Deuteration-induced scission of C58 oligomers

Abstract

The reaction of solid C(58) films with atomic deuterium to yield deuterofullerenes, C(58)D(x), has been investigated by thermal desorption spectroscopy coupled with mass spectrometric detection, ultraviolet photoionization spectroscopy (21.2 eV), and atomic force microscopy (AFM). The average composition of the deuterofullerenes created depends on deuterium dose, beam flux, and surface temperature. Low deuterium exposures at room temperature yield predominantly C(58)D(6-8) cages. Saturation exposures at room temperature yield mass spectra peaked at C(58)D(26).

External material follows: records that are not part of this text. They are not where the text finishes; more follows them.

Computed values

rVV10 run on HfZrSe3Te in #6, neutral selenium-on-tellurium antisite defect (next to 1 Hf and 2 Zr), 24 atoms per supercell, pure elements as reference finished: formation energy = -0.71 eV
PET-OMAD-S (machine-learned potential) run on gold copper aluminum sulfide (AuCu2AlS4) in #121, neutral sulfur-on-gold antisite defect, 32 atoms per supercell, pure elements as reference finished: formation energy = 1.01 eV
PBEsol run on tantalum aluminum carbide (TaAl2C2) in #194, neutral carbon vacancy, 40 atoms per supercell, pure elements as reference finished: formation energy = 1.00 eV
PBEsol run on rubidium lithium tungsten oxide (RbLiWO4) in #82, neutral lithium vacancy, 28 atoms per supercell, pure elements as reference finished: formation energy = 5.68 eV
LDA run on HgGa4As4S in #8, neutral arsenic vacancy (site 4 of 4), 30 atoms per supercell, pure elements as reference (remark: doubtful: it includes the strain energy of another functional's geometry) finished: formation energy = 3.47 eV
LDA run on intermetallic ZrZn3 in #194, neutral zinc-on-zirconium antisite defect, Zn-rich case, periodic cell with 24 atoms (remark: doubtful: it includes the strain energy of another functional's geometry) finished: formation energy = 1.10 eV
r²SCAN run on intermetallic Ti4Nb3 in #11, neutral titanium vacancy (site 1 of 4), Nb-rich case, periodic cell with 28 atoms finished: formation energy = 1.91 eV
HSE06 run on Al2S3 in R-3, neutral S vacancy, 70-atom cell, Al-rich (remark: doubtful: it includes the strain energy of another functional's geometry) finished: formation energy = 2.12 eV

Computed values

According to SevenNet-0 (machine-learned potential), TaSiC2 (space group P63mc) has a G$_H$ of 71.04 GPa, an E$_{VRH}$ of 190.3 GPa, a single-crystal elastic constant C11 of 306.1 GPa, a single-crystal elastic constant C12 of 137.5 GPa, a single-crystal elastic constant C13 of 143.8 GPa and a single-crystal elastic constant C33 of 320.9 GPa.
Calculations on an antimony-on-yttrium substitution in AlB2-type yttrium diboride (1 out of 18) with MS1 (remark: doubtful: it includes the strain energy of another functional's geometry) yield a substitution energy E_sub of 2.71 eV.
Calculations on a neutral Au vacancy (5-fold site) in Ca3Au4Zn7 (P-1) (28-atom cell) with DFT (PBEsol) yield a D(E) averaged from about 0.4 eV below to about 0.4 eV above E_F of 0.419 states/eV per atom.
With DFT (r2SCAN), we obtain for a neutral Ti vacancy (site 1 of 2) in Ti2Mn2Rh2GaAl (P-4m2) (32-atom cell) (remark: doubtful) an average outward breathing displacement of the defect's nearest neighbours of -0.239 angstrom and a maximum host-atom displacement of 0.457 angstrom.
With hybrid DFT (HSE06), we obtain for a neutral As vacancy (site 4 of 4) in Al2PAs (P3m1) (64-atom cell) a theoretical energy gap between occupied and unoccupied states of 0.000 eV.
Calculations on the Ta5W4Al (110) surface (No. 123) (thickness t = 4.6 Å) with DFT (r2SCAN) yield a D(E) averaged from about 0.2 eV below to about 0.2 eV above E_F of 1.168 states/eV per atom.
Calculations on a neutral Cl vacancy in Na2H4AlO4Cl (P4/nmm) (48-atom cell) with DFT (PBEsol) yield a net μ_spin per cell of 1 Bohr magnetons and a maximum local spin moment of 0.018 Bohr magnetons.
With SevenNet-l3i5 (machine-learned potential), we obtain for V4W3Cr (No. 123) a V/N of 14.1 Å3/atom.
Calculations on Y2Fe3Al (P63/mmc) with DFT (PBEsol) yield a transverse wave speed c_T in a polycrystalline solid of 2.646 km/s and a θ_D from elastic constants of 350.5 K.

After saturation exposures at elevated surface temperatures (approximately 500 K), the (subsequently) desorbed material reveals a comparatively narrow mass spectral distribution centered at C(58)D(30). Deuteration is associated with cleavage of covalent cage-cage bonds in the starting C(58) oligomer material, as evidenced by a considerable lowering of the sublimation energies of C(58)D(x) compared to desorption of C(58) desorbed from pure oligomer films. Correspondingly, AFM images reveal a D-induced, thermally activated transition from dendritic C(58) oligomer islands into smooth-rimmed islands composed of deuterated cages. Deuterated films exhibit a significantly lower work function than bare C(58) films. Progressing deuteration also gradually raises the surface ionization potential.